We will provide without charge, upon written or oral request, a
copy of any or all of the documents that are incorporated by
reference into this prospectus and a copy of any or all other
contracts or documents which are referred to in this prospectus.
Requests should be directed to: Huttig Building Products, Inc.,
Attention: Corporate Secretary, 555 Maryville University Drive,
Suite 240, St.
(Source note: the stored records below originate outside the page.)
First-principles data

Calculations on Pd2Si (space group P4/nmm) with r2SCAN yield a σ_abs/V for a small spherical nanoparticle in water at λ = 400–700 nm of 17 μm²/μm³ and a σ_abs/V for a small spherical nanoparticle in water at λ = 700–1350 nm of 4.3 μm²/μm³.

Calculations on ScPdAs (space group P21/m) with r2SCAN yield a volume of 17 Å³/atom.

Calculations on K2Tl2CdF6 (space group C2/m) with r2SCAN yield a distance to the convex hull of 46 meV per atom, a cohesive energy per atom of 3.51 eV per atom, a density ρ of 5.31 g/cm³ and a formation energy E_f calculated with spin–orbit coupling (SOC) of -2.367 eV per atom.

With r2SCAN, we obtain for RuCd2H6 (space group Fm-3m) a Ru 4d electron count per atom (filled states) of 7.8, a centroid of the occupied Ru 4d PDOS (E_VBM = 0) of -1.50 eV, a Cd 4d electron count per atom (filled states) of 10, a centroid of the occupied Cd 4d PDOS (E_VBM = 0) of -7.49 eV, a H 1s electron count per atom (filled states) of 1.3 and a centroid of the occupied H 1s PDOS (E_VBM = 0) of -3.32 eV.

Calculations on HgIn4SnS8 (space group R3m) with r2SCAN yield a real relative permittivity (n² − k²) at 633 nm of 8.4 and an imaginary part of the dielectric constant at a wavelength of 633 nm of 0.60.

With r²SCAN with spin–orbit coupling, we obtain for K2LiBS3 (space group C2) a spin splitting ΔEVB of 0.00 meV and an energy separation of the spin-split conduction bands of 0.00 meV.

With r²SCAN+rVV10, we obtain for Hg2CdS3 (space group Cmc21) a C11 of 81.5 GPa, a C12 of 55.1 GPa, a C13 of 47.6 GPa, a C22 of 81.5 GPa, a C23 of 47.9 GPa and a C33 of 93.4 GPa.

Calculations on Sr4P (space group Pm-3m) with r²SCAN+rVV10 yield an ωp of 1.53 eV, an rms band velocity at the Fermi level of 2.60 ×10⁵ m/s, a ρλ of 61.1 ×10⁻¹⁶ Ω m² and a degree of transport spin polarisation of -48 %.

With r²SCAN+rVV10, we obtain for CuSbS3 (space group R-3) a bulk modulus of 45 GPa.

With r2SCAN, we obtain for GdIn (space group P4/mmm) a Gd–In nearest-neighbor distance of 3.33 Å.

With r2SCAN, we obtain for Ac2MgSnS6 (space group P21/c) a calculated Eg^dir of 2.03 eV and a calculated Eg (with SOC) of 1.83 eV.

Calculations on Ag2Cr2GeS6 (space group C2/m) with r2SCAN yield a G-modulus of 16.8 GPa, a Young's modulus E of 44.4 GPa, a lateral contraction ratio ν of 0.32, a density ρ of 4.26 g/cm³, a bulk modulus B of 21.8 GPa and a universal anisotropy of 71.

Calculations on elpasolite Cs2KScCl6 (space group Fm-3m) with r²SCAN+rVV10 yield a G-modulus of 11.0 GPa, a Young's modulus E of 28.5 GPa, a lateral contraction ratio ν of 0.29, a density ρ of 2.96 g/cm³, a bulk modulus B of 22.9 GPa and a universal anisotropy of 2.3.

With r²SCAN+rVV10, we obtain for Y6Bi2TeSe3 (space group C2/m) an imaginary part of the dielectric constant due to interband transitions at 3 eV of 8.7 and an imaginary part of the dielectric constant due to interband transitions at 5 eV of 8.3.

With HSE06, we obtain for NiSb2F8·6H2O (space group P21/c) a calculated Eg^dir of 6.38 eV and a calculated Eg (with SOC) of 6.31 eV.

Calculations on Ti4CuC2 (space group Cmcm) with r2SCAN yield a principal component of the electric field gradient at the copper site of -4.04 ×10²¹ V/m², an electric field gradient asymmetry η at the copper nucleus of 0.37, a magnitude of e²qQ/h at the Cu site of 21.5 MHz, a highest ν_NQR(Cu) of 11.0 MHz, a principal component of the electric field gradient at the carbon site of -0.27 ×10²¹ V/m² and an electric field gradient asymmetry η at the carbon nucleus of 0.60.

Calculations on LaIr2Zn2B (space group P4/mmm) with r2SCAN yield a ρ × λ (worst axis) of 36.4 ×10⁻¹⁶ Ω m².

With r²SCAN+rVV10, we obtain for BaZnMnTe3 (space group Cmcm) a bulk modulus divided by modulus of rigidity of 1.99, a compressional wave velocity of 3.21 km/s, a transverse sound velocity of 1.76 km/s, a Debye velocity of 1.96 km/s, a Debye temperature of 188 K and a lower limit of lattice thermal conductivity of 0.39 W/mK.

Calculations on RbTlCuBr4 (space group P21) with r²SCAN+U+rVV10 yield a volume of 31 Å³/atom.

With r2SCAN, we obtain for La2Cu2AsO2Te (space group P4mm) a magnitude of e²qQ/h at the As site of 93.9 MHz, a highest ν_NQR(As) of 46.9 MHz, a principal component of the electric field gradient at the oxygen site of 0.60 ×10²¹ V/m², an electric field gradient asymmetry η at the oxygen nucleus of 0.78, a magnitude of e²qQ/h at the O site of 0.372 MHz and a highest ν_NQR(O) of 0.102 MHz.

Calculations on KBiZn2Cl8 (space group R-3) with r²SCAN+rVV10 yield a principal component of the electric field gradient at the potassium site of 0.53 ×10²¹ V/m², an electric field gradient asymmetry η at the potassium nucleus of 0.00, a magnitude of e²qQ/h at the K site of 0.775 MHz, a highest ν_NQR(K) of 0.388 MHz, a principal component of the electric field gradient at the bismuth site of -1.20 ×10²¹ V/m² and an electric field gradient asymmetry η at the bismuth nucleus of 0.00.

With r2SCAN, we obtain for LaAsS (space group Pnma) a C44 of 67.5 GPa, a C55 of 38.0 GPa and a C66 of 39.7 GPa.

With r²SCAN+rVV10, we obtain for Tl2MgBrCl3 (space group Immm) a distance to the convex hull of 73 meV per atom, a cohesive energy per atom of 3.23 eV per atom, a density ρ of 5.12 g/cm³ and a formation energy E_f calculated with spin–orbit coupling (SOC) of -1.467 eV per atom.

Calculations on CaVF5 (space group P21/c) with r²SCAN+U yield a V–F nearest-neighbor distance of 1.87 Å and a Ca–F nearest-neighbor distance of 2.22 Å.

Calculated properties

| Formula | Symmetry | Case | Functional | Remark | Result |
|---|---|---|---|---|---|
| [MoO2(HPO4)(H2PO4)(OH)(H2O)]²⁻(aq) | - | distorted octahedral, singlet, ligand bound by 2 phosphoryl O, protonated at phosphoryl O ×3; ligand, in any protonation state: phosphate | ωB97M-V/SMD//B3LYP-D4 with no outer waters | - | partial charge on the most positive H atom from intrinsic atomic orbital analysis 0.436 e |
| unpassivated Ru(0001) surface | - | reaction Hf(NMe2)4 → Hf(NMe2)3* + NMe2* (dissociative adsorption), in-plane supercell area 1.01 nm² | transition-state theory on rev-vdW-DF2//r²SCAN+rVV10 | r2SCAN+rVV10 missed its lab check on barriers; crowded by its periodic images | log10 of the rate coefficient in s⁻¹ for crossing the barrier out of the adsorbed state at 100 °C 4.4; log10 of the rate coefficient in s⁻¹ for crossing the barrier out of the adsorbed state at 200 °C 6.2; log10 of the rate coefficient in s⁻¹ for crossing the barrier out of the adsorbed state at 300 °C 7.4; log10 of the rate coefficient in s⁻¹ for crossing the barrier out of the adsorbed state at 400 °C 8.2 |
| F-for-O substitution in amorphous In-Ga oxide with 1 In to every 1 Ga | - | O site originally coordinated by two Ga (1.84, 1.86 Å) and one In (2.08 Å), Fermi level at the CBM, referenced to ½F2 and ½O2 | HSE06 (relaxed in HSE06) | a learned potential made the glass; not checked against measurements; one site in one model | formation energy in charge state +1 -0.78 eV |
| CuAu-I ordered InGaAs2 | - | In vacancy defect (VIn), ordered alloy, lowest-energy configuration for each charge state | HSE | it may have changed its form; not checked against measurements | change in defect formation energy at +2% biaxial strain in the (001) plane for charge state -1, with the Fermi level at the VBM 343 meV |
| a-C:H with 36 at.% H (modeled as C96H54) | - | one Ne atom | r²SCAN on r²SCAN+rVV10 geometries | not checked against measurements; the glass is a bond-switching model | median over 5 cells of the minimum solution energy (relative to the free gas, negative if bound) -0.05 eV |
| Cl at an interstitial site in amorphous In-Zn oxide (In:Zn = 1:3 at. ratio) | - | site-averaged, E_F at the CBM, relative to ½Cl2 | HSE | a learned potential made the glass; not checked against measurements | formation energy in charge state -1 -0.19 eV |
| α-Ga2O3 | R-3c | interstitial Cr | HSE | a lower state may be missing; less sure for a partly filled d or f shell; the host's gap may be too narrow; this method missed its lab check | (+4/+3) defect level above the top of the valence band 0.50 eV; (+4/+3) defect level below the bottom of the conduction band 4.14 eV; (+3/+2) defect level above the top of the valence band 3.83 eV; (+3/+2) defect level below the bottom of the conduction band 0.80 eV |
| Sr-substituted polar orthorhombic ZrO2 with Sr on 6.25% of cation sites and 3.12% of the O sites vacant to compensate it | - | biaxially strained (0%) (001) film, one Zr30Sr2O62 special quasi-random supercell, monodomain state, direction 1 the long axis and direction 3 the polar axis, with P measured from fluorite | GGA-PBEsol | not checked against measurements | elastic stiffness constant C11 327 GPa; elastic stiffness constant C22 327 GPa; elastic stiffness constant C33 332 GPa; elastic stiffness constant C23 112 GPa; elastic stiffness constant C13 108 GPa; elastic stiffness constant C12 132 GPa |
| gaseous ZnMeF | - | name: fluoro(methyl)zinc | ωB97X-D3(BJ) | - | zinc–carbon distance 1.916 Å; zinc–fluorine distance 1.759 Å; C–Zn–F interatomic angle 180 degrees |
| molybdenum monocarbide | P-6m2 | Al diffusing by the vacancy mechanism, on the C sublattice, in a pair with one C vacancy | r²SCAN | not checked against measurements | E_b(solute–vacancy), with E_b > 0 for attraction 0.31 eV |
| C2H2 on Al-terminated θ-CuAl2(001) with 13.7 preadsorbed O atoms per nm² | - | slab cell with a surface area of 1.46 nm² | rev-vdW-DF2 | this method missed its lab check on clean surfaces; the surface itself rearranges; the layer rearranges into a lower form than its reference; an adsorbed state may be short-lived; the layer has a lower arrangement that the search missed; may include a further rebuilding of the surface | adsorption energy (negative values indicate binding) -1.43 eV; weakening of adsorption relative to the clean surface (positive if weaker) 0.79 eV |
| O vacancy plus 2 extra F atoms near the interface between (001)-oriented bixbyite In2O3 and an amorphous Al2O3 overlayer | - | 1.9 angstroms inside the Al2O3 (amorphous) from interface 1 | r²SCAN | one site in one model; includes a wider rearrangement of the stack; a lower structure may be missing; not checked against measurements | binding energy (positive if bound) relative to 2 free F atoms (Fermi level at the VBM of bixbyite In2O3) 5.19 eV; binding energy (positive if bound) relative to 2 free F atoms (Fermi level at mid-gap of bixbyite In2O3) 6.85 eV; binding energy (positive if bound) relative to 2 free F atoms (Fermi level at the CBM of bixbyite In2O3) 8.52 eV |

{"compound": "Y4AsSe3", "space_group": "No. 221", "system": "Gd_Y (next to 2 As and 4 Se), site fraction 1/16", "method": "MACE-MPA-0 (machine-learned potential)", "substitution energy [eV]": -0.1}
{"compound": "TlGaF6", "space_group": "No. 148", "system": "Si_Ga, site fraction 1/4", "method": "DFT-LDA", "remark": "doubtful: it includes the strain energy of another functional's geometry", "substitution energy [eV]": -2.7}
{"compound": "chalcopyrite CuInS2", "space_group": "No. 122", "system": "Ta_Cu, site fraction 1/8", "method": "HSE06 hybrid DFT", "remark": "doubtful: it includes the strain energy of another functional's geometry", "substitution energy [eV]": 3.4}
{"compound": "In2PAs", "space_group": "Pmn21", "system": "Zn substituting for In (next to 4 As), 1 in 16", "method": "HSE06 hybrid DFT", "remark": "doubtful: it includes the strain energy of another functional's geometry", "substitution energy [eV]": 0.9}
{"compound": "Y5Ir2Ga", "space_group": "No. 69", "system": "Hg_Ga, site fraction 1/4", "method": "DFT (PBEsol)", "substitution energy [eV]": -0.2}
{"compound": "InGaZnO4", "space_group": "No. 160", "system": "Na_In, site fraction 1/7", "method": "HSE06 hybrid DFT", "remark": "doubtful: it includes the strain energy of another functional's geometry", "substitution energy [eV]": 5.6}
{"compound": "Sr3SiO", "space_group": "Pnma", "system": "Ge substituting for Si, 1 in 8", "method": "DFT (PBEsol)", "substitution energy [eV]": -0.5}
{"compound": "Heusler MnCo2Si", "space_group": "No. 225", "system": "Sb_Si, site fraction 1/8", "method": "PET-OMat-S (machine-learned potential)", "substitution energy [eV]": 1.9}
{"compound": "ScAl5N6", "space_group": "No. 156", "system": "In_Al (site 1 of 5), site fraction 1/20", "method": "r2SCAN+D3(BJ)", "remark": "doubtful: it includes the strain energy of another functional's geometry", "substitution energy [eV]": 3.4}
{"compound": "Ta2CN", "space_group": "P-6m2", "system": "P substituting for C, 1 in 8", "method": "DFT (PBEsol)", "substitution energy [eV]": 0.3}
{"compound": "Ga3AlN4", "space_group": "Fmm2", "system": "In substituting for Al, 1 in 4", "method": "HSE06 hybrid DFT", "substitution energy [eV]": 3.6}
{"compound": "Ga2AlPAs2", "space_group": "No. 5", "system": "Pb_Al, site fraction 1/6", "method": "PET-MAD-S 1.6 (machine-learned potential)", "substitution energy [eV]": 2.0}
{"compound": "In3Al5P6As2", "space_group": "No. 6", "system": "Hg_In (site 2 of 3), site fraction 1/6", "method": "SevenNet-l3i5+D3(BJ) (machine-learned potential)", "substitution energy [eV]": 0.9}
{"compound": "BaIrNiSi2", "space_group": "No. 119", "system": "Co_Ni, site fraction 1/5", "method": "PET-OMat-S (machine-learned potential)", "substitution energy [eV]": -0.1}
{"compound": "NbIrCo2", "space_group": "P4/mmm", "system": "Mn substituting for Co, 1 in 16", "method": "DFT (PBEsol)", "substitution energy [eV]": 0.3}
{"compound": "PtCuAl6", "space_group": "No. 47", "system": "Cd_Al (site 1 of 3), site fraction 1/24", "method": "DFT (PBEsol)", "remark": "doubtful", "substitution energy [eV]": 0.7}
{"compound": "YRh4Si2", "space_group": "No. 136", "system": "Al_Si, site fraction 1/8", "method": "DFT (PBEsol)", "substitution energy [eV]": 0.8}
{"compound": "Ga4SnSb2Se", "space_group": "I-42m", "system": "Te substituting for Sb, 1 in 8", "method": "HSE06 hybrid DFT", "remark": "doubtful: it includes the strain energy of another functional's geometry", "substitution energy [eV]": 0.4}
{"compound": "ZnTe", "system": "Ta_Zn, site fraction 1/16", "method": "rMS-RPBEl", "remark": "doubtful: it includes the strain energy of another functional's geometry", "substitution energy [eV]": 3.6}
{"compound": "TiAgCuAl9", "space_group": "P4mm", "system": "Ga substituting for Al (next to 8 Al, 2 Cu and 2 Ti), 1 in 36", "method": "TM", "remark": "doubtful: it includes the strain energy of another functional's geometry", "substitution energy [eV]": 0.0}
{"compound": "ilmenite-type ZnSiO3", "system": "Ta_Zn, site fraction 1/8", "method": "r2SCAN+D3(BJ)-ATM", "substitution energy [eV]": 2.6}
{"compound": "Cd5S2Se2Te", "space_group": "Cm", "system": "Sb substituting for Te, 1 in 4", "method": "optB88-vdW", "remark": "doubtful: it includes the strain energy of another functional's geometry", "substitution energy [eV]": 1.5}
{"compound": "UGa3", "space_group": "Pm-3m", "system": "Cd substituting for Ga, 1 in 24", "method": "PET-OMat-S (machine-learned potential)", "substitution energy [eV]": 1.0}
{"compound": "RhSn2 intermetallic", "space_group": "I4/mcm", "system": "Re atom occupying a Sn lattice site, 1 in 16", "method": "PET-MAD-S 1.6 (machine-learned potential)", "substitution energy [eV]": 2.7}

Louis, Missouri 63141, telephone
number: (314) 216-2600. You also may review a copy of the
registration statement and its exhibits at the SECs Public
Reference Room in Washington, D.C., as well as through the
SECs Internet site.
LEGAL MATTERS
The validity of the shares of common stock offered hereby will
be passed upon for us by Kirkpatrick & Lockhart
Nicholson Graham LLP, Pittsburgh, Pennsylvania.
EXPERTS
The consolidated financial statements of Huttig Building
Products, Inc. as of December 31, 2004 and for the year
ended December 31, 2004, and managements assessment
of the effectiveness of internal control over financial
reporting as of December 31, 2004 have been incorporated by
reference herein in reliance upon the reports of KPMG LLP,
independent registered public accounting firm, incorporated by
reference herein, and upon the authority of said firm as experts
in accounting and auditing.
The consolidated financial statements as of December 31,
2003, and for each of the two years in the period ended
December 31, 2003, incorporated by reference in this
prospectus have been audited by Deloitte & Touche LLP,
an independent registered public accounting firm, as stated in
their report, which is incorporated herein by reference, and has
been so incorporated in reliance upon the report of such firm
given upon their authority as experts in accounting and auditing.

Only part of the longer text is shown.